There seems to also be a correlation between age and appreciation for photos of people. I remember being younger and hating it when my mom wanted to take photos, show me photos or talk about photos. I could have cared less, I was too busy livin’. Now, perhaps I gravitate to photos to remember, validate, recapture, and remind me of what my mom called “her valuables.” Mom always said that family, people, were the only valuables, the rest was just vanity. It took me many years to truly appreciate that.

My family members are my valuables. The only valuables that truly matter.

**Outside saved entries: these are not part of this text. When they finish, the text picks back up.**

Q: What does LAK give for Al on W's site in a stack of monoclinic HfO2(010) between W(110) electrodes with 5.6 more O per nm² (in the electrode's outer plane at interface 1, at a site bonded to 1 O + 10 W, 9.4×10¹³ per cm²) (remark: one site in one model; only its sign was checked against measurements)?
A: The shift of the electron barrier (positive if the effective work function rises) is -0.01 eV.

Q: What does ωB97M-V//ωB97X-D3(BJ) give for gaseous BEtCl (name: chloro(ethyl)boron)?
A: The change in the cation's energy on relaxing from the neutral's geometry is -1.34 eV and the change in the anion's energy on relaxing from the neutral's geometry is -0.57 eV.

Q: What does B3LYP-D4/C-PCM with no outer waters give for the neutral complex [CrCl3(H2O)3] in water (six-coordinate octahedral, total spin 3/2)?
A: The O-H bond length of the most positive H is 0.973 Å, the zero-point energy is 205.5 kJ/mol and the coordination number of Cr is 6.

Task: estimate the RPBE ΔSCF on r2SCAN+rVV10 geometries result for a C atom (bonded to H and 2 C, and to Ti of the surface; one of 2 alike) of intact adsorbed thiophene on bare C54-TiSi2(001) (coverage 0.64 per nm²) (remark: its lab check passed, but had no case like this; the thin slab distorts; the surface is metastable, as it has a lower form).
Answer: core-level C 1s binding energy (from the Fermi level, calibrated to one measured line) 284.27 eV

Task: estimate the ωB97M-V/SMD//B3LYP-D4 result for Si–N scission by OH⁻(aq) at Si(OH)2-NH in cyclo-Si(OH)2NH(SiH2NH)2 (Si3N4 cluster model) (extra explicit waters: 3, etchant: 1 M, mechanism: associative) (remark: this method missed its lab check).
Answer: Gibbs energy of the reactant complex relative to the separated reactants (25 °C) 0.0 kJ/mol, Gibbs energy of the first transition state relative to the separated reactants (Si-O forms, 25 °C) 45.3 kJ/mol, Gibbs energy of the intermediate relative to the separated reactants (adduct, 25 °C) 28.0 kJ/mol, Gibbs energy of the second transition state relative to the separated reactants (Si-N breaks and 2 H transfers, 25 °C) 53.6 kJ/mol and Gibbs energy of the product complex relative to the separated reactants (25 °C) -47.4 kJ/mol

Q: What does ωB97X-D3(BJ) give for the transition state of the gas-phase reaction Si(CH3)3(NHSi(CH3)3) + SiH(OSiH3)3 → Si(CH3)3(Si(OSiH3)3) + Si(CH3)3(NH2) (singlet path; second reactant: a molecular model of a hydride; surface modeled: silica)?
A: The H-N distance (forming bond) is 1.04 Å and the H-N Mayer bond order (forming bond) is 0.81.

Q: What does r2SCAN give for Zn(i) in alpha-aluminum fluoride (R-3c, No. 167)?
A: The distance from the Zn atom to its nearest neighbour, F (charge +2) is 1.98 Å and the distance from the Zn atom to its nearest neighbour, F (charge 0) is 2.34 Å.

Q: What does CCSD(T)//ωB97X-D3(BJ) give for the gas-phase dissociation MoO(OMe) → MoO + OCH3 (remark: not checked against measurements; some of this molecule's thresholds have a large triples correction)?
A: The bond dissociation energy at 0 K is 4.62 eV.

Q: What does r2SCAN-D4/SMD//B3LYP-D4 give for the aqueous cleavage of the Si-O bond of SiF3-OSiH3 (a cluster model of SiO2) by water (helped by HF) (3 further explicit waters, etchant at 1 mol/L, associative path) (remark: this method missed its lab check)?
A: The Gibbs energy of the reactant complex relative to the separated reactants (25 °C) is 23.6 kJ/mol, the Gibbs energy of the first transition state relative to the separated reactants (Si-O forms, 25 °C) is 35.7 kJ/mol, the Gibbs energy of the first intermediate relative to the separated reactants (adduct, 25 °C) is 8.6 kJ/mol, the Gibbs energy of the second transition state relative to the separated reactants (2 H transfers, 25 °C) is 15.6 kJ/mol, the Gibbs energy of the second intermediate relative to the separated reactants (adduct, 25 °C) is 8.8 kJ/mol and the Gibbs energy of the third intermediate relative to the separated reactants (adduct, 25 °C) is 29.3 kJ/mol.

Task: estimate the transition-state theory on HSE06-D3(BJ)//r2SCAN+rVV10 with a CCSD(T) cluster correction result for the etch step (*O)2SiCl2 + HCl(g) → (*O)SiCl3 + *OH (HCl breaking the Si-O back bond; once the site has reacted with 1 HCl) on amorphous SiO2 surface with a coverage of 4.1 OH/nm² (reacting Si: initial d(Si-O) = 1.60, 1.61 Å, d(Si-Cl) = 2.03, 2.04 Å, 1.61 Å bond broken, 1.45 nm² supercell) (remark: r2SCAN+rVV10 missed its lab check on barriers; one patch of a glass that a learned potential made; one site of one small amorphous model; the surface is metastable, as it has a lower form).
Answer: log10 of the rate of crossing the barrier in s⁻¹ (from the gas at 1 Torr, per free site, 25 °C) -19.8, log10 of the rate of crossing the barrier in s⁻¹ (from the gas at 1 Torr, per free site, 250 °C) -10.4, log10 of the rate of crossing the barrier in s⁻¹ (from the gas at 1 Torr, per free site, 600 °C) -5.3, log10 of the rate constant of crossing the barrier in s⁻¹ (from the adsorbed state, 25 °C) -16.5, log10 of the rate constant of crossing the barrier in s⁻¹ (from the adsorbed state, 250 °C) -4.4 and log10 of the rate constant of crossing the barrier in s⁻¹ (from the adsorbed state, 600 °C) 2.0

Task: estimate the r2SCAN+rVV10 result for polar orthorhombic (Pca21) Hf0.5Zr0.5O2 with Ca on 3.12% of the cation sites and compensating vacancies on 1.56% of the O sites (epitaxially strained to the (001) plane of the polar phase at +1% biaxial strain, in its own lowest-energy orientation, single Zr16Hf15CaO63 SQS) (remark: not checked against measurements).
Answer: energy relative to the polar Pca21 film -5.7 meV per formula unit

Task: estimate the r2SCAN+rVV10 result for the etch step (*Ge)2(*GeCl)GeCl + Cl2(g) → (*Ge)2GeCl2 + *GeCl2 (Cl2 breaking the Ge-Ge dimer bond) on Ge(100)-(2×1), with one Cl on each dimer atom (1.28 nm² cell) (remark: its electronic state is in doubt).
Answer: Ge-Cl distance at the transition state (a bond that the reaction forms, shorter of two) 3.06 Å, Ge-Cl distance at the transition state (a bond that the reaction forms, longer of two) 3.08 Å, Cl-Cl distance at the transition state (a bond that the reaction breaks) 2.44 Å, Ge-Ge distance at the transition state (a bond that the reaction breaks) 2.59 Å and lower bound on the transition state's imaginary frequency 219 cm-1

Q: What does PBE0-D3(BJ)/SMD//B3LYP-D4 with no outer waters give for [Ca(H2O)9]²⁺ + C6H4O2²⁻ = [Ca(C6H4O2)(H2O)6] + 3 H2O (aqueous) (ligand, in any protonation state: catecholate) (remark: the same calculation in ωB97M-V/SMD missed its lab check; the method's mean absolute error on like measurements is 8.8 log units)?
A: The log10 of the binding constant at 25 °C is 18.9.

Task: estimate the r2SCAN+rVV10//rev-vdW-DF2 result for cyclo[C(O)CCHCHCHCHCHCH]* on Cu(111) (remark: the same calculation in rev-vdW-DF2 missed its lab check).
Answer: formation energy (against H2O(g), CH4(g) and H2(g)) 11.49 eV

Task: estimate the transition-state theory with Eckart tunneling on ωB97M-V//ωB97X-D3(BJ) result for the bimolecular oxidative-addition reaction between Pt(CH3)2(g) and CH3CH2I(g) producing Pt(C2H5)(CH3)2I(g) (remark: this method missed its lab check on rates; overstated, as the saddle lies below the reactants; may be far slower at low pressure; backside and radical paths weren't searched).
Answer: log10 of the reaction probability per collision (100 °C, high-pressure limit) -4.3, log10 of the reaction probability per collision (200 °C, high-pressure limit) -4.6, log10 of the reaction probability per collision (300 °C, high-pressure limit) -4.8 and log10 of the reaction probability per collision (400 °C, high-pressure limit) -4.9

Task: estimate the CCSD(T)//PBE0-D3(BJ) result for the gas-phase reaction Al(C2H5)2Cp → Al(C2H5)Cp + C2H5 (remark: not checked against measurements).
Answer: reaction enthalpy at 298 K 300.3 kJ/mol

Task: estimate the DD-PBE0 result for interstitial hydrogen in amorphous InGaZnO4 (site-averaged) (remark: a learned potential made the glass; not checked against measurements; some of its traps are shallow in r2SCAN, and may ionise in a larger cell).
Answer: transition level below conduction band (+1/-1) -0.31 eV and transition level below conduction band (+1/-1, after any downhill hop at each charge) -0.32 eV

Q: What does harmonic transition-state theory on r2SCAN+rVV10//rev-vdW-DF2 give for the reaction BHBr2* → BBr2* + H* on Mo(321) (remark: the same calculation in rev-vdW-DF2 missed its lab check on barriers)?
A: The log10 of the forward rate constant in s⁻¹ (200 °C) is 8.4, the log10 of the forward rate constant in s⁻¹ (300 °C) is 9.3, the log10 of the forward rate constant in s⁻¹ (400 °C) is 9.9, the log10 of the backward rate constant in s⁻¹ (300 °C, per site at unit coverages) is 9.3 and the log10 of the reaction probability per collision from the gas (300 °C) is 0.0.

Task: estimate the ωB97M-V//ωB97X-D3(BJ) result for the gas-phase dissociation TaF2Cl2⁻ → TaFCl2⁻ + F (remark: not checked against measurements).
Answer: dissociation energy at 0 K 6.66 eV

Q: What does LAK on r2SCAN geometries give for an In atom (bonded to 5 O; 2.76 Å from the defect) at interstitial H (charge +1; as a hydroxyl; nearest metals In at 2.3 Å, In at 2.6 Å, Zn at 2.6 Å, In at 2.6 Å and In at 2.8 Å) in non-crystalline In–Ga–Zn oxide with [In]:[Ga]:[Zn] = 4:1:1 (remark: such values missed their lab check, which had only other elements; a learned potential made the glass)?
A: The quadrupole coupling C_Q of ¹¹⁵In is -159 MHz.

Q: What does LAK on r2SCAN geometries give for a Zn atom (bonded to 4 O at 1.92 to 2.05 Å) in amorphous oxide of In and Zn in the atomic ratio 1:3 (defect-free quenched configuration #1) (remark: such values missed their lab check; a learned potential made the glass)?
A: The quadrupole coupling C_Q of ⁶⁷Zn is 17.5 MHz.

Task: estimate the ωB97X-D3(BJ) result for the gas-phase reaction MoOCl4 + Si(OOH)(OSiH3)3 → Mo(OOSi(OSiH3)3)(OH)Cl4 (second reactant: a molecular model of a hydroperoxide; surface modeled: silica).
Answer: H-O distance (broken bond, in the product) 2.21 Å, H-O Mayer bond order (broken bond, in the product) 0.00, Mo-O distance (new bond in the product) 1.95 Å, Mo-O Mayer bond order (new bond in the product) 0.83, H-O distance (new bond in the product) 0.99 Å and H-O Mayer bond order (new bond in the product) 0.87

Task: estimate the transition-state theory on rev-vdW-DF2//r2SCAN+rVV10 (no better than guessing on published processes) result for the initial uptake of (cyclopentadienyl)tris(dimethylamido)hafnium with no inhibitor on bare TiN(100) versus amorphous SiO2 with 4.1 OH per nm² (precursor at 10 Pa) (remark: this method missed its lab check on sticking probabilities; first steps on ideal surfaces, not a film's selectivity; one patch of a glass that a learned potential made; the limits are for a further step that takes 1 s or no time; the slab has a lower form; this approach missed its lab check on selectivity; uptake on TiN(100) may be too high).
Answer: lower limit of log10 of the uptake rate on TiN(100) over that on SiO2 (250 °C) -6.7, lower limit of log10 of the uptake rate on TiN(100) over that on SiO2 (350 °C) -9.4, upper limit of log10 of the uptake rate on TiN(100) over that on SiO2 (250 °C) -4.1 and upper limit of log10 of the uptake rate on TiN(100) over that on SiO2 (350 °C) -5.1

Q: What does B3LYP-D4/C-PCM give for the intermediate in the aqueous cleavage of the Si-Si bond of Si(OH)3-SiH3 (a cluster model of silicon) by H3PO4 (3 further explicit waters, etchant at 1 mol/L, associative path; at this point: adduct)?
A: The Si-Si distance (bond to the leaving group) is 2.347 Å.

So mom was right, always put people in your photos because you’re not Ansel Adams, and people are valuable.

Have a wonderful week!



  1. OMG. You're right; Mommy had a zillion photos of people and I hated being held hostage to the interminable explanations of who was holding whose child, married to whosey-whatsey, who was related to so and so, standing behind the woman in the polka-dotted dress, and the guy on the big motorcycle (I'm not singling out anyone here). And, didn't she go to the prom with what's-his-name? The connections between the people in her photos seemed endless to a kid. These days, I can't get enough of photos of people. Jane

  2. By the way, did those bottles of Coca-Cola contain the "real thing"?

  3. Totally agree! While I love some of my landscapes of the Grand Canyon, Hawaii, mountains, etc. I treasure my pics of family and friends. Wish I had more of my parents; they were great about taking pics of my brother and me but not so much themselves.

  4. Jane: I'll bet there was some booze and cigarettes lurking about too! At some point n time I remember seeing an old photo of your mom and dad and Dorothy and Carrol, taken at the Teepee honky tonk in Rankin. I'd love to find that photo. Ask you mom about it.

    Nancy: There's a lesson for us all here. When we're gone, our children will cherish photos of us, so make sure they have plenty of them!

    Thank you Jane and Nancy for your comments.

  5. This makes me want to do what I've been meaning to ~ print out all my digital photos.Digital cameras are great, we're able to take tons of pictures; but unless we print them out some day there will be nothing to hold and remember upon. Great post. Keep writing and taking pictures.

  6. Thanks for your encouragement and comments Jamie - My daughter says that all the time. We have to print photos!